PERDIDO WHAT? PERDIDO KEY?

Oh.... Well, I remember when...
By Baker Holman
Continued (3)

One ambitious, resourceful young man in Milton, FL, to the best of my memory from reading newspaper accounts, began investigating homestead laws and regulations. He decided that the area which is now part of the National Seashore could legally be acquired through homesteading. Regulations required a dwelling. This he accomplished by having a small house trailer dragged down the peninsula to about half way between Johnson Beach and Fort McRee. How on earth this was done through all that sand, I never knew. Farm animals must have been required because he put up a fence and got a few chickens. A garden was necessary, so he planted a few vegetables. (How did vegetables grow in sand?) I also never knew how he watered the plants and chickens, since he had no electricity for a well. There was no water utility, not even a road down the peninsula. After a couple of years of legal hassles he was ousted. Again, this episode comes only from my memory which could be incorrect, but if it happened as described, you gotta give him credit he did think BIG!

In earlier years there were so many creatures in the Gulf that skittish people wouldn't get in the water. Sting rays (called stingarees" by fishermen) were commonplace. We shuffled our feet to avoid stepping on one, because the coating on a sting ray's barb is poisonous.

Dolphins cruised up and down the coast almost constantly. There were crab jubilees phenomenal occurrences of crustaceans or fishin the Gulf and bays, such as the flounder jubilees that still occur at times in Mobile Bay. I can remember looking out and seeing in clear Gulf water literally hundreds and hundreds of blue crabs, close together, motionless on the sand bottom.

Occasionally electric rays were found, buried in the sand. If stepped on, these rays gave a jolt powerful enough to straighten out the hair on a wire haired terrier. All kinds of skates (the ray family) were plentiful. Large rays, about three feet from tip to tip between the pectoral fins, were called "devil fish" by fishermen.

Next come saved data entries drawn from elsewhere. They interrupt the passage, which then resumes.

Calculated properties

| formula | space group | case | functional | remark | result | experiment |
|---|---|---|---|---|---|---|
| ordered SnMoS0.5Se3.5 | P3m1, #156 | in the unit cell of Ti2Mo2SSe7 | rev-vdW-DF2 | - | density of states within about 0.4 eV of the Fermi level 0.349 states/eV per atom | - |
| ordered In0.2Ga0.2Al0.6N | R3m, #160 | - | PET-OMAD-S (machine-learned potential) | - | elastic constant C44 78.00 GPa; Poisson's ratio (Hill average) 0.277; Vickers hardness (empirical estimate) 13.87 GPa; longitudinal speed of sound in a polycrystal 7.882 km/s; transverse speed of sound in a polycrystal 4.375 km/s; elastic Debye temperature 640.7 K | - |
| Ba-Lu-Pd-Ga compound BaLuPd2Ga2 | P-3m1, #164 | - | DFT-HSE06 | - | volume 23.2 Å³ per atom | - |
| Cd3HgS3Te | Pmm2 | - | DFT-r2SCAN | doubtful | hole mass (harmonic mean over directions) 0.212 m_e | - |
| V4Nb | R-3m | at 12 GPa | PET-OMAD-S (machine-learned potential) | - | volume 13.0 Å³ per atom | - |
| HfAuIn | Cmcm | - | DFT (LDA) | doubtful: it includes the strain energy of another functional's geometry | energy relative to the F-43m structure 120.6 meV/atom | - |
| BaTl2S2Se2 | Cccm, #66 | - | rMGGAC | - | electron effective mass 0.46 electron masses | - |
| ordered LiAl0.5Ga0.5I4 | C2, #5 | -1.5% uniaxial deformation along [001] | DFT-r2SCAN | - | lowest optical phonon at the zone centre (negative if imaginary) 23.96 cm⁻¹; mean electronic relative permittivity 3.362; long-wavelength refractive index (mean over directions) 1.834 | - |
| LiVOsSn | F-43m | - | SCAN | - | volume 14.5 Å³ per atom | - |
| yttrium lutetium indium fluoride (YLuInF7) | Amm2, #38 | in the unit cell of LuScInF7 | BEEF-vdW | - | theoretical smallest direct gap 4.446 eV | - |
| Ti-Rh-Pd-Ag compound TiRhPdAg | Pmmm, #47 | - | DFT-HSE06 | - | density of states within about 0.2 eV of the Fermi level 0.179 states/eV per atom; mean Fermi velocity 4.375 10⁵ m/s; shear modulus (Hill average) 87.66 GPa; Young's modulus (Hill average) 227.6 GPa; Poisson's ratio (Hill average) 0.298; longitudinal speed of sound in a polycrystal 5.479 km/s | - |
| GeHfO4 | Cmmm, #65 | - | DFT-PBEsol | - | transverse speed of sound in a polycrystal 3.824 km/s; elastic Debye temperature 570.0 K | - |
| Na2LiTaS4 | P-42m | - | r2SCAN+rVV10 | - | formation energy -1.30 eV per atom | - |
| ordered Pb2HgSe2Te0.5S0.5 | Cm, #8 | in the unit cell of Cd4Hg2Se4TeS | AM05 | doubtful: the gap is so narrow that the bands may be crossed or inverted | theoretical smallest direct gap 0.407 eV | - |
| Zn4SSe3 | Cm | -1.5% biaxial strain in the (001) plane | DFT-PBEsol | - | volume 21.2 Å³ per atom | - |
| ceria (CeO2) | - | - | M05 | - | theoretical smallest direct gap 4.551 eV | smallest direct gap = 3.27 eV (cubic fluorite, powder, UV-vis absorption) |
| Sc-Nb-Mn compound ScNb2Mn3 | P4/mmm, #123 | pressure: 8 GPa | DFT-r2SCAN | doubtful: the cells may be in different spin or electronic states, so their differences needn't come from the stated change | volume 14.2 Å³ per atom | - |
| 4H-Cu | - | - | DFT-PBEsol | doubtful | mean Fermi velocity 9.795 10⁵ m/s | - |
| hcp Al | P63/mmc | - | WC | - | volume 16.3 Å³ per atom | Al (Fm-3m): volume = 16.60 Å³/atom (diffraction) |
| Cd2Pb2S3Te | R3m | - | PET-OMAD-S+D3(BJ) (machine-learned potential) | without LO-TO splitting | highest zone-center phonon 283 cm⁻¹ | - |
| Ta2VN3 | P63/mmc | - | DFT (LDA) | - | density of states within about 0.4 eV of the Fermi level 0.369 states/eV per atom | - |
| mercury gallium bromide (HgGaBr4) | P-1, #2 | pressure: 1.5 GPa | HSE06+D3(BJ) | without LO-TO splitting | highest zone-center phonon 305 cm⁻¹ | - |
| vanadium silicide (VSi2) | Cmcm, #63 | - | DFT-HSE06 | - | density of states within about 0.2 eV of the Fermi level 0.290 states/eV per atom | - |
| gold gallium selenide (AuGaSe2) | R-3m, #166 | in the unit cell of AuAlSe2 | optB88-vdW | - | density of states within about 0.2 eV of the Fermi level 0.070 states/eV per atom | - |
| Mg-Cd-Sc-In compound Mg2CdSc6In3 | C2/m, #12 | +1.2% (100) biaxial strain | HISS | - | volume 22.7 Å³ per atom | - |
| Na2CdSiS2Se2 | Fmm2, #42 | - | DFT-HSE06 | - | theoretical band gap 2.20 eV | - |
| Li3PS4 | P-43m, #215 | - | DFT-HSE06 | - | theoretical band gap 4.30 eV | - |
| KHgF | P4/nmm | - | B3PW91 | - | theoretical smallest direct gap 2.751 eV | - |
| Pb2Hg2SeTe3 | R-3m | on the lattice of Pb2Sn2SeTe3 | DFT-HSE06 | - | theoretical band gap 0.00 eV | - |
| ordered CdS0.5Se0.5 | I41/amd, #141 | under biaxial strain of +1.5% in the (001) plane, other dimensions fixed | DFT-PBEsol | - | lowest optical phonon at the zone centre (negative if imaginary) 42.47 cm⁻¹ | - |
| Cd-Pt-Ni-Pb compound CdPtNiPb | F-43m, #216 | - | DFT (LDA) | without LO-TO splitting | highest zone-center phonon 146 cm⁻¹ | - |
| Na2TeO4 | I-42m, #121 | - | DFT (LDA) | - | bulk modulus 25 GPa | - |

The common name for a skate's egg case, still to be found on our beaches, is a "devil's purse". Manta rays could be seen in Pensacola Bay Pass, inhaling their lunch or dinner as the incoming tide brought in fish.

Once we watched an unusual ballet at the beach. At least ten rays, each about two feet wide, with black tops and white undersides, rode the surf in team precision right up to the beach, flipped up and over as graceful as ballet dancers, and winged back to the sand bar to repeat this performance.

On one beautiful summer day we were in a small boat motoring along slowly in Big Lagoon when several dolphins just beneath the surface, headed straight for our boat. They just went down a little deeper and then under the boat. One dolphin was snow white, a true albino. What a thrill to see this rare porpoise so close! Some years later national news gave an account of an albino dolphin, called "Snowball," off the coast of South Carolina, pursued by boats to be netted and turned over to a marine aquarium. I never heard whether Snowball was captured.

In the twenties and thirties Perdido Bay, named "lost" bay by the Spanish, was teeming with live creatures. Crabs were every where. Dolphins appeared frequently, feeding on the abundant fish. The bay was famous for its tasty mullet, but redfish and speckled trout, and even freshwater green trout (bass) from Perdido River were common.